8 thoughts on “Most and Least Marriage-Indifferent States

  1. John M, welcome back. This is a great contribution to the discussion. It seems like the Saints are still doing well — comparatively.

  2. John,

    Can you explain what you mean by “marriage indifference?” I am not familiar with that term. It will help me understand these graphs better.

    One note, I think it is wonderful to see California, New York, and Massachusetts doing so well with families.

  3. Dan, by marriage indifference I mean a sense that cohabitation is an acceptable alternative to marriage and that children don’t particularly need to be born within marriage.

    Like you, I am glad the children of California, New York, and Massachusetts are being born to married parents. I suspect that expensive living in those states deters some from the financial harm of illegitimate children.

  4. Thanks John. So what I get from the numbers is that left-leaning states like California, New York and Massachusetts don’t really have that big of a problem with families. And like you say, they are fairly wealthier than say Mississippi. I’m actually a little surprised that Mississippi isn’t in the top ten, but there are other poor states in the top ten illegitimate children.

    I pointed out New York, Massachusetts and California because they are strongly liberal states. I’ve heard from numerous conservatives over the years that liberalism is anti-family, blah blah blah, you know all that stuff. It’s funny, though, that when looking at the numbers, it is the liberal leaning states that fare better in terms of family than otherwise. Or at least are on par.

* _ASSIGNMENT_:
According to the comments on marriage-indifferent states, which three states does the commenter describe as "strongly liberal states"?

* _DATASET EXTRACT_:
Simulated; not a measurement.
{"formula": "BaTi4(PO4)6", "space_group": "R-3", "property": "refractive index and optical absorption", "method": {"name": "r²SCAN by independent particles, moved to HSE06's gap, without excitons, local fields, phonons or spin–orbit coupling", "program": "dft", "known_error": "In our tests on 54 crystals with direct gaps over 1.2 eV, it missed the refractive index measured below the gap by 3% on average, while Abbe numbers were about a quarter too high, and absorption near the edge was often only half the measured."}, "notes": ["The onsets share the error of HSE06's gap. In our tests on 35 oxides of early transition metals to which it gave over 4 eV, HSE06's gap was always wider than the measured one, mostly an edge of absorption, by 1.0 eV on average.", "Coordinates of k are in the reciprocal axes of the conventional cell.", "The remaining notes are on the crystal's structure and ground state.", "In a wide-gap oxide of Ti, V, Nb, Ta, Mo or W, the gap in r²SCAN is typically 0 to 15% below the measured edge of absorption, by our tests."], "values": {"refractive_index_at_long_wavelengths": 1.82, "electronic_permittivity": 3.32, "refractive_index_at_589_nm": 1.87, "refractive_index_at_589_nm_by_polarisation": {"across c": 1.86, "along c": 1.88}, "birefringence_at_long_wavelengths": 0.022, "birefringence_at_589_nm": 0.022, "abbe_number": 24, "onset_of_direct_absorption_at_1_per_μm_eV": 4.68, "onset_above_band_gap_eV": 0.02, "onset_of_direct_absorption_at_10_per_μm_eV": 4.8, "direct_absorption_at_589_nm_per_μm": 0, "efficiency_of_an_ideal_solar_cell_0.5_μm_thick_by_direct_absorption_percent": 0.0}, "structure": {"cell": {"a": 8.296, "c": 23.272}, "sites": [["Ba", "3a", 0, 0, 0], ["Ti", "6c", 0, 0, 0.151], ["Ti", "6c", 0, 0, 0.3521], ["P", "18f", 0.0002, 0.2829, 0.7488], ["O", "18f", 0.0092, 0.1894, 0.0954], ["O", "18f", 0.0324, 0.8304, 0.1961], ["O", "18f", 0.0669, 0.2157, 0.3971], ["O", "18f", 0.0797, 0.2203, 0.6997]], "relaxed_in": "r²SCAN", "starting_structure": "a calculated one from the Materials Cloud three-dimensional crystals database, as copied in the data set Massive Atomic Diversity"}, "ground_state": {"method": "r²SCAN", "program": "dft", "energy_above_hull_meV_per_atom": 0, "magnetic_order": "none"}, "notes_on_the_results": {"notes": ["Every transition is moved up by 1.30 eV, which makes the least direct gap 4.68 eV, as in HSE06. The band gap in HSE06 is 4.65 eV, and without phonons nothing is absorbed between the two.", "The transition across r²SCAN's least direct gap, at a point near k = (0.32, −0.29, 0.82), is weak: its Kane energy 2|p|²/m is 0.01 eV, as a mean over polarisations (0.01 across c and 0.02 along c). No transition at that point up to 3.0 eV higher has a mean Kane energy of 1 eV.", "Up to 12 eV, the mean ε₂, smoothed, has peaks of 5.5 at 5.3 eV, 2.1 at 7.2 eV, 1.7 at 9.1 eV and 1.6 at 10.2 eV."]}, "run_times": {"this_property": ["HSE06 single point with band energies (35 atoms, 16 k-points, bands at 3 k-points): 2.5 min on 16 vCPUs (AMD EPYC).", "r²SCAN single point with independent-particle optics, 2 runs (35 atoms, 50 k-points): 13 s (1 k-point for the optics, 79 empty bands) and 3.0 min (126 empty bands) on 16 vCPUs (AMD EPYC).", "Together these used 92 vCPU-minutes."]}}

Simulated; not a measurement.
{"formula": "Sr2VWO6", "space_group": "Fm-3m", "property": "lattice thermal conductivity", "of": {"temperature_K": 300}, "method": {"name": "harmonic phonons by finite displacements in r²SCAN+U", "program": "Our DFT code for the forces and phonopy 4.13 for the interpolation, with our own scripts for the force constants and sums", "known_error": "In our tests of r²SCAN, 11 of 136 crystals with a measured structure had an imaginary mode, and in 7 crystals whose lowest mode was at 20i to 73i cm⁻¹, VASP's lay within 9 cm⁻¹ of it."}, "notes": ["Its magnetic state has less symmetry than its space group, as has any distortion that comes with it, which can split modes, and where it makes two kinds of one named point, the softer is listed.", "The values leave out spin–orbit coupling.", "The remaining notes are on the crystal's structure and ground state.", "In our tests on oxides, the gap in r²SCAN with a U missed measured ones by 0.5 eV on average, and was about as often too wide as too narrow.", "r²SCAN+U can choose the wrong magnetic order, or give one to a crystal that really has none."], "caution": "Some of these results are doubtful; see the notes after them.", "values": {"conductivity_W_per_m_K": null}, "structure": {"cell": {"a": 7.925}, "sites": [["Sr", "8c", 0.25, 0.25, 0.25], ["V", "4a", 0, 0, 0], ["W", "4b", 0.5, 0.5, 0.5], ["O", "24e", 0.2569, 0, 0]], "relaxed_in": "r²SCAN+U (U = 1 eV on V and 3 eV on W)", "starting_structure": "a calculated one from the Materials Project"}, "ground_state": {"method": "r²SCAN+U", "program": "our DFT code", "energy_above_hull_meV_per_atom": 0, "magnetic_order": "antiferromagnetic"}, "notes_on_the_results": {"notes": ["No conductivity was calculated, since the Boltzmann equation needs every phonon to be real.", "There are imaginary modes at 3 of the 4 wavevectors that were calculated. The lowest calculated mode is 100i cm⁻¹ at Γ. It has 100% of its kinetic energy on O. O moves furthest. So the crystal would distort at 0 K, unless zero-point motion prevents it. Heat can make such a structure stable, which harmonic phonons can't show.", "The remaining notes are on the crystal's structure and ground state.", "The lowest calculated mixture of competing phases rests on the fitted energy of W, with which that metal's compounds are usually off by 0.1 eV for each of its atoms, and seldom by over 0.3. Alloys and other metal-rich compounds of W are left out in r²SCAN+U, and one of them might lower the mixture."]}, "run_times": {"this_property": ["Our DFT code, r²SCAN+U single point, 30 runs (spin-polarised): from 22 s (20 atoms, 256 k-points) to 3.9 min (40 atoms, 128 k-points) on 16 vCPUs (Intel Xeon), summing to 63 min.", "Our DFT code, PBEsol+U single point, 3 runs (20 atoms, spin-polarised): from 24 s (36 k-points) to 52 s (256 k-points) on 4 vCPUs (Intel Xeon), summing to 1.7 min.", "Our DFT code, PBEsol+U relaxation (20 atoms, 72 k-points, spin-polarised, 5 steps): 31 s on 16 vCPUs (Intel Xeon).", "Our DFT code, PBEsol+U single point with band energies, 2 runs (20 atoms, 150 k-points, spin-polarised): 15 s (bands at 35 k-points) and 20 s (bands at 80 k-points) on 16 vCPUs (Intel Xeon).", "Our DFT code, PBEsol+U single point with band energies (20 atoms, 150 k-points, bands at 7 k-points, spin-polarised): 27 s on 4 vCPUs (Intel Xeon).", "Our DFT code, PBEsol+U DFPT permittivity and Born charges with their ground state (20 atoms, 96 k-points, 1,440-point k-mesh for the field's response in a reduced basis, spin-polarised): 5.4 min on 16 vCPUs (Intel Xeon).", "phonopy, phonon spectrum and thermal properties from given force constants (10 atoms): 4 s on 4 vCPUs (AMD EPYC).", "phonopy, phonon density of states from given force constants (10 atoms): 3 s on 4 vCPUs (AMD EPYC).", "Together these used 19 vCPU-hours."]}}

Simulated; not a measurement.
{"formula": "Ca3Tl5", "space_group": "Cmcm", "property": "orbital make-up of the electronic states", "method": {"name": "r²SCAN, with Löwdin's projections of the states", "program": "our DFT code", "known_error": "In our tests on 61 crystals, our DFT code and VASP agreed within 0.05 eV on a centre and 1 point on a share nine times in ten, but another choice of orbitals often changes a share by 10 to 60% of itself, and typically moves a centre by 0.1 eV, or by 0.3 for an early metal's d and 0.7 for a metal's p."}, "notes": ["Our DFT code projects the states on free atoms' orbitals, made orthogonal by Löwdin's method, and our own script averages over energy, so counts and shares are approximate.", "A shell's centre is the mean energy of the middle 80% of its filled states, over all its element's atoms, and its marks are the means around their 10% and 90% points. Its count includes its share of the bonds, so a formally empty shell has one too.", "Energies are from the Fermi level, and states are counted down to −17 eV. A shell may have gaps between its marks, so its centre is a mean and needn't be a level. Weight in a distant band can pull a mark far out, and the centre too.", "Densities of states are of both spins, and are converged to about 5%, except beside narrow peaks and in dips. Those at the Fermi level are averaged over about 0.1 eV, so beside a steep edge they take in its tail.", "The rest of the states lies in shells that aren't named, such as most elements' outer s, or in no orbital, as between the atoms. Most metals' empty p shells aren't projected on, so their neighbours' counts and shares take in part of that weight.", "The empty d shell of Ca is projected on for the shares, and not for the counts.", "The d shell of Ca is wide enough to take in part of the neighbours' states, so its weight at the Fermi level can be too high.", "These states are calculated without spin–orbit coupling, which would split Tl 6p."], "structure": {"cell": {"a": 10.277, "b": 8.344, "c": 10.657}, "sites": [["Ca", "4c", 0, 0.0805, 0.25], ["Ca", "8e", 0.2854, 0, 0], ["Tl", "4c", 0, 0.4739, 0.25], ["Tl", "8f", 0, 0.2046, 0.5342], ["Tl", "8g", 0.2142, 0.7612, 0.25]], "relaxed_in": "r²SCAN", "starting_structure": "a calculated one from the Materials Project"}, "values": {"filled_shells": {"Tl 6s": {"electrons_per_atom": 1.6, "centre_eV": -6.41, "lower_mark_eV": -8.7, "upper_mark_eV": -3.1}, "Tl 6p": {"electrons_per_atom": 2.3, "centre_eV": -2.1, "lower_mark_eV": -7.0, "upper_mark_eV": -0.4}}, "states_at_the_fermi_level_per_eV_per_atom": 0.4, "mean_states_per_eV_per_atom_in_ranges_from_the_fermi_level": {"−1.5 to 0 eV": 0.55, "−0.3 to 0 eV": 0.4, "0 to 0.3 eV": 0.45, "0 to 1.5 eV": 0.52}, "shares_at_the_fermi_level_percent": {"Tl 6p": 58, "Ca 3d": 28, "Tl 6s": 9, "the rest": 5}, "states_at_the_fermi_level_per_eV_per_atom_of_its_element": {"Ca 3d": 0.3, "Tl 6s": 0.055, "Tl 6p": 0.37}}, "ground_state": {"method": "r²SCAN", "program": "our DFT code", "energy_above_hull_meV_per_atom": 1, "magnetic_order": "none"}, "notes_on_the_results": {"notes": ["Within 1.5 eV of the Fermi level the density of states, per eV and atom and averaged over about 0.1 eV, is highest (0.64) at −0.95 eV. Within 1.5 eV of the Fermi level it is lowest (0.38) at −0.10 eV."]}, "run_times": {"this_property": ["Our DFT code, r²SCAN single point with density of states, 2 runs (16 atoms, 144 k-points, 700-point k-mesh for the density of states): 51 to 62 s each on 16 vCPUs (AMD EPYC).", "Of these, the runs added for the analysis of the shells (methods run: r²SCAN) used 14 vCPU-minutes.", "Of these, the runs added for the analysis of the Fermi level (methods run: r²SCAN) used 17 vCPU-minutes.", "A calculation may also rest on runs that weren't added for it."]}}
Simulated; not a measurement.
{"formula": "Y4Rh2Ag", "space_group": "R-3m", "property": "electric field gradients and quadrupole couplings", "method": {"name": "r²SCAN", "program": "dft", "known_error": "In our tests on 74 crystals, 83 quadrupole couplings of various elements lay typically 10% from the measured ones, and within 25% four times in five, though small ones can be far off."}, "notes": ["The gradients are for atoms at rest. Vzz is the tensor's principal value of largest size. A site's number counts its element's sites in the structure's order."], "caution": "Some of these results are doubtful; see the notes after them.", "values": {"sites": {"Y1": {"Vzz_1e21_V_per_m2": -5.29, "asymmetry": 0.0}, "Y2": {"Vzz_1e21_V_per_m2": 4.69, "asymmetry": 0.0}, "Rh": {"Vzz_1e21_V_per_m2": 0.46, "asymmetry": 0.0}, "Ag": {"Vzz_1e21_V_per_m2": -0.24, "asymmetry": 0.0, "Vzz_axis": "along c (towards a neighbouring Y)"}}}, "structure": {"cell": {"a": 4.904, "c": 23.726}, "sites": [["Y", "6c", 0, 0, 0.1286], ["Y", "6c", 0, 0, 0.3792], ["Rh", "6c", 0, 0, 0.2512], ["Ag", "3a", 0, 0, 0]], "relaxed_in": "r²SCAN", "starting_structure": "a calculated one from the Alexandria database"}, "ground_state": {"method": "r²SCAN", "program": "dft", "energy_above_hull_meV_per_atom": 52, "magnetic_order": "none"}, "notes_on_the_results": {"notes": ["At Ag, a coarser mesh of k-points changes the gradient by 7%.", "By Löwdin's projections, Ag's d orbitals hold 9.72 electrons, and dxy + dx²−y² − (dxz + dyz)/2 − dz² is 0.00, with z along the axis of Vzz. These counts move charge from anions to cations, so they compare only between sites with like neighbours, and to about 0.03 electron. A positive imbalance makes Vzz more positive, but uneven p orbitals, which aren't counted, often outweigh it.", "At Y1, Y2 and Rh, a coarser mesh of k-points may change the gradient by up to a quarter, or by 0.04 × 10²¹ V/m² where it is small."]}, "run_times": {"this_property": ["r²SCAN single point with electric field gradients (7 atoms, 2,704 k-points): 16 s on 16 vCPUs (AMD EPYC).", "r²SCAN single point with electric field gradients (7 atoms, 1,323 k-points): 23 s on 4 vCPUs (AMD EPYC).", "r²SCAN single point (7 atoms, 500 k-points): 14 s on 4 vCPUs (AMD EPYC).", "Together these used 6.7 vCPU-minutes."]}}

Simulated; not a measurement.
{"formula": "TiAg", "space_group": "P4/nmm", "property": "orbital make-up of the electronic states", "method": {"name": "r²SCAN, with Löwdin's projections of the states", "program": "our DFT code", "known_error": "In our tests on 61 crystals, our DFT code and VASP agreed within 0.05 eV on a centre and 1 point on a share nine times in ten, but another choice of orbitals often changes a share by 10 to 60% of itself, and typically moves a centre by 0.1 eV, or by 0.3 for an early metal's d and 0.7 for a metal's p."}, "notes": ["Our DFT code projects the states on free atoms' orbitals, made orthogonal by Löwdin's method, and our own script averages over energy, so counts and shares are approximate.", "A shell's centre is the mean energy of the middle 80% of its filled states, over all its element's atoms, and its marks are the means around their 10% and 90% points. Its count includes its share of the bonds, so a formally empty shell has one too.", "Energies are from the Fermi level, and states are counted down to −12 eV, or −17 for Ti 3d. A shell may have gaps between its marks, so its centre is a mean and needn't be a level. Weight in a distant band can pull a mark far out, and the centre too.", "Densities of states are of both spins, and are converged to about 5%, except beside narrow peaks and in dips. Those at the Fermi level are averaged over about 0.1 eV, so beside a steep edge they take in its tail.", "The rest of the states lies in shells that aren't named, such as most elements' outer s, or in no orbital, as between the atoms. Most metals' empty p shells aren't projected on, so their neighbours' counts and shares take in part of that weight."], "values": {"filled_shells": {"Ti 3d": {"electrons_per_atom": 2.9, "centre_eV": -1.4, "lower_mark_eV": -3.4, "upper_mark_eV": -0.6}, "Ag 4d": {"electrons_per_atom": 9.8, "centre_eV": -5.15, "lower_mark_eV": -6.3, "upper_mark_eV": -3.9}}, "states_at_the_fermi_level_per_eV_per_atom": 0.33, "mean_states_per_eV_per_atom_in_ranges_from_the_fermi_level": {"−1.5 to 0 eV": 0.8, "−0.3 to 0 eV": 0.27, "0 to 0.3 eV": 0.73, "0 to 1.5 eV": 1.18}, "shares_at_the_fermi_level_percent": {"Ti 3d": 57, "Ag 4d": 4, "the rest": 39}, "states_at_the_fermi_level_per_eV_per_atom_of_its_element": {"Ti 3d": 0.37, "Ag 4d": 0.026}}, "structure": {"origin_choice": 2, "cell": {"a": 2.898, "c": 8.16}, "sites": [["Ti", "2c", 0.25, 0.25, 0.1158], ["Ag", "2c", 0.25, 0.25, 0.6274]], "relaxed_in": "r²SCAN", "starting_structure": "a calculated one from the Materials Project"}, "ground_state": {"method": "r²SCAN", "program": "our DFT code", "energy_above_hull_meV_per_atom": 0, "magnetic_order": "none"}, "notes_on_the_results": {"notes": ["Within 1.5 eV of the Fermi level the density of states, per eV and atom and averaged over about 0.1 eV, is highest (1.77) at +1.15 eV. Within 1.5 eV of the Fermi level it is lowest (0.25) at −0.15 eV."]}, "run_times": {"this_property": ["Our DFT code, r²SCAN single point with density of states (4 atoms, 720 k-points, 4,232-point k-mesh for the density of states): 29 s on 4 vCPUs (Intel Xeon)."]}}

* _RESPONSE_:
New York, Massachusetts and California.